Sandoval County faces $3.11 billion payroll leakage, chamber warns commissioners
Nearly 47,400 Sandoval County workers commute out, and the chamber says that sends more than $3.11 billion in annual payroll out of the local economy.

Nearly 47,399 Sandoval County workers leave the county for their jobs, and the chamber says that commute pattern drains more than $3.11 billion in annual payroll from the local economy.
Rio Rancho Regional Chamber of Commerce President and CEO Jerry Schalow laid out the estimate to the Sandoval County Commission on April 8, arguing that the county’s growth has not yet produced enough local jobs and businesses to keep more paychecks circulating in Rio Rancho, Bernalillo and the rest of the county. Schalow said the county workforce is about 71,000 people, but most of them work elsewhere, usually in Albuquerque.

The impact, he said, goes beyond a longer drive. Using a median annual income of about $79,900 and a median household income of $99,556, Schalow estimated that more than $3.11 billion leaves Sandoval County each year in payroll, along with a few million dollars in gross receipts tax tied to workday spending. He also pointed to the fact that 14.4% of households receive SNAP benefits, a sign that many families are already balancing tight budgets before they spend outside the county.
Schalow’s central point was that Sandoval County still does not have enough local business depth to absorb its own labor force. He said the county is short 1,671 businesses compared with Albuquerque on a population basis. Albuquerque Regional Economic Alliance data show Sandoval County had 4,543 businesses in 2024, with major activity in education, health care and social services, accommodation and food services, and retail. That leaves room for more local options, from daily services to retail and dining, that could keep more money close to home instead of sending it south each day.
The numbers also show how quickly the market is growing. The county had 148,834 residents in the 2020 Census, and the U.S. Census Bureau estimates that population rose to 157,757 on July 1, 2024 and 159,565 on July 1, 2025. Roughly 33.8% of adults age 25 and older have a bachelor’s degree or higher, giving Sandoval County a trained workforce that could support more employers if the right jobs were here.

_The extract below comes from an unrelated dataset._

Simulation summary

TaBiPb2O6 in Pmm2 was studied in vdW-DF-cx, where its cell volume per atom equals 16.9 Å³ per atom. CuCdPdEu in F-43m was studied in GGA-PBEsol (remark: doubtful), where its electronic density of states near the Fermi level (within about 0.2 eV) equals 1.263 states/eV per atom and its spin polarization near the Fermi level equals 70.28 %. Within r²SCAN, TiSi3O8 in P-3m1 (P3m1 order with 20% unlike pairs) (remark: doubtful: it includes the strain energy of another functional's geometry) is found to have an E_rel (reference: P3m1 ordering, 50% unlike pairs) of 14.93 meV/atom. InCuF4 in Cmmm was studied in GGA-PBEsol, where its cell volume per atom equals 13.7 Å³ per atom. Zr2Si4CGe5 in P3m1 was studied in GGA-PBEsol, where its cell volume per atom equals 19.3 Å³ per atom. Experimentally, unstrained W (Im-3m) has a volume of 15.85 Å³/atom (diffraction). W in Im-3m (-1% biaxial strain in the (001) plane) was studied in PET-OMat-S (machine-learned potential), where its cell volume per atom equals 16.0 Å³ per atom. SnAgLi2 in Fm-3m was studied in GGA-PBE, where its electronic density of states near the Fermi level (within about 0.2 eV) equals 0.301 states/eV per atom, its average vF equals 10.41 10⁵ m/s, its isotropically averaged Drude plasma energy equals 7.019 eV and its orientationally averaged ρλ figure of merit equals 10.44 10⁻¹⁶ Ω m². ScB2N3 in Fmm2 was studied in r²SCAN+rVV10, where its cell volume per atom equals 9.9 Å³ per atom. When GaN (F-43m) is measured, the band gap is 3.3 eV (zincblende, 0 K, direct). β-GaN was studied in GW (G0W0@PBE), where its calculated minimum direct band gap equals 2.426 eV. TaAlO4 in Cmc21 (+6.75% shear strain between [001] and [010]) was studied in PET-OMat-S (machine-learned potential), where its E(ε) − E(0) equals 16.78 meV/atom and its tangential stress equals 6.434 GPa. CaCsI2Br in Pmmm was studied in RPBE, where its cell volume per atom equals 48.2 Å³ per atom. AlGa3N4 in Pm (-1% biaxial strain in the (001) plane) was studied in GGA-PBEsol, where its cell volume per atom equals 11.0 Å³ per atom. TiZrHf2O8 in Pm (-3.6% uniaxial strain along [001], other dimensions held) was studied in GGA-PBEsol, where its calculated band-gap energy equals 3.02 eV. Experiment gives unstrained FeBiO3 (R3c) an ordered moment of 3.8 μB (for Fe, approximate). FeBiO3 in P4mm (+4.5% biaxial strain in the (001) plane) was studied in DFT-LDA, where its largest local magnetic moment (spin contribution) equals 3.872 Bohr magnetons. Within MACE-MPA-0 (machine-learned potential), CaPd5Se in P4/mmm (remark: without LO-TO splitting) is found to have a highest phonon wavenumber at q = 0 (without LO–TO splitting) of 200 1/cm. Within GGA-PBE, NbTaO4 in Cmmm is found to have an electronic density of states near the Fermi level (within about 0.2 eV) of 0.486 states/eV per atom. Within revTPSS, Hf2LuCsO6 in Amm2 (at 1.5 GPa) is found to have a conduction-band effective mass of 1.01 m_e. AgNaB2C2 in P-3m1 was studied in GGA-PBEsol, where its ΔEf equals 0.20 eV atom⁻¹. Within LDA (VWN), MgAl2SiO6 in P-3m1 (-3% biaxial strain in the (0001) plane) is found to have a conduction-band effective mass of 0.48 m_e. Within DFT-LDA, Ru3OsB8 in Amm2 is found to have a cell volume per atom of 8.7 Å³ per atom. Experiment gives unstrained Al2EuSi2 (P-3m1) a saturation moment per atom of 1.4 μB (single crystal, in a saturating field, 2 K, SQUID magnetisation). Al2EuSi2 in P-3m1 (+1% uniaxial strain along [0001]) was studied in GGA-PBE, where its net magnetic moment μ equals 1.38 Bohr magnetons per atom. Measurements on MoSSe (P3m1) find an optical gap of 1.68 eV (film, 1 layer, photoluminescence). Within HSE, MoSSe in P-6m2 (-1.5% biaxial strain in the (0001) plane) is found to have a calculated band-gap energy of 1.32 eV. Experimentally, AlSb (F-43m) has a bulk modulus of 59.3 GPa (single crystal, 300 K). Within WC, wurtzite AlSb is found to have a bulk elastic modulus of 55 GPa. Within PET-OMat-S (machine-learned potential), Ta3Hf2N5 in R-3m is found to have a C44 of 165.5 GPa, a ν (Hill average) of 0.364, a vL (polycrystal) of 5.258 km s⁻¹, a transverse elastic wave velocity in the polycrystal of 2.428 km s⁻¹ and a Debye temperature from elastic constants of 364.9 K. ZrHfCo4Si4 in C2/m (-2.4% biaxial strain in the (001) plane) was studied in GGA-PBEsol, where its lattice parameter a equals 10.02 Å, its length of lattice vector b equals 3.616 Å, its lattice constant c equals 7.521 Å, its mass per unit volume equals 8.034 g cm⁻³, its average nearest-neighbor distance equals 2.316 Å and its shortest Hf nearest-neighbour distance equals 2.821 Å. Within HSE06@PBE, a sheet of Zr3Cl4F2 (+0.75% uniaxial strain in its plane, at right angles to a shortest lattice vector) is found to have an ionization energy of 4.15 eV. As measured, unstrained WMoS4 (alloy, P63/mmc) has a band gap of 1.4 eV (photoluminescence at ambient conditions). WMoS4 in P-6m2 (-0.8% biaxial strain in the (0001) plane) was studied in rev-vdW-DF2, where its calculated band-gap energy equals 0.91 eV. Co3O4 in Fd-3m was studied in DFT-LDA (remark: doubtful: the run may have ended in a false, metastable or unconverged electronic or spin state), where its net magnetic moment μ equals 0.42 Bohr magnetons per atom. CeSb in Fm-3m (-1% biaxial strain in the (001) plane) was studied in DFT-LDA (remark: doubtful), where its electronic density of states near the Fermi level (within about 0.2 eV) equals 3.385 states/eV per atom and its spin polarization near the Fermi level equals 94.97 %. Within r²SCAN, a sheet of In2Te3 is found to have an electronic density of states near the Fermi level (within about 0.2 eV) of 0.280 states/eV per atom. SnGe9Si6 in P3m1 (-0.5% uniaxial strain along [0001]) was studied in GGA-PBE, where its lattice parameter a equals 4.027 Å, its lattice constant c equals 26.31 Å, its mass per unit volume equals 4.228 g cm⁻³, its average nearest-neighbor distance equals 2.445 Å, its shortest Ge nearest-neighbour distance equals 2.398 Å and its maximum first-shell Ge–neighbour separation r_max equals 2.567 Å. Experiment gives Pd (Fm-3m) a volume of 14.75 Å³/atom (diffraction). Pd in Im-3m was studied in GGA-PBEsol, where its cell volume per atom equals 14.7 Å³ per atom.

Schalow also said 7,394 young people and recent graduates have left in the past four years for jobs in Texas, California, Arizona, Colorado and Nevada. That kind of outmigration means Sandoval County is not only exporting paychecks, it is exporting talent. NMSU’s Arrowhead Center has described the county economy through basic industry theory, which holds that income-producing businesses fuel the local market while non-basic businesses serve residents. By that measure, Schalow’s message was clear: Sandoval County has the customers, the workers and the spending power. It still needs more of the businesses that turn those numbers into jobs, storefronts and tax revenue at home.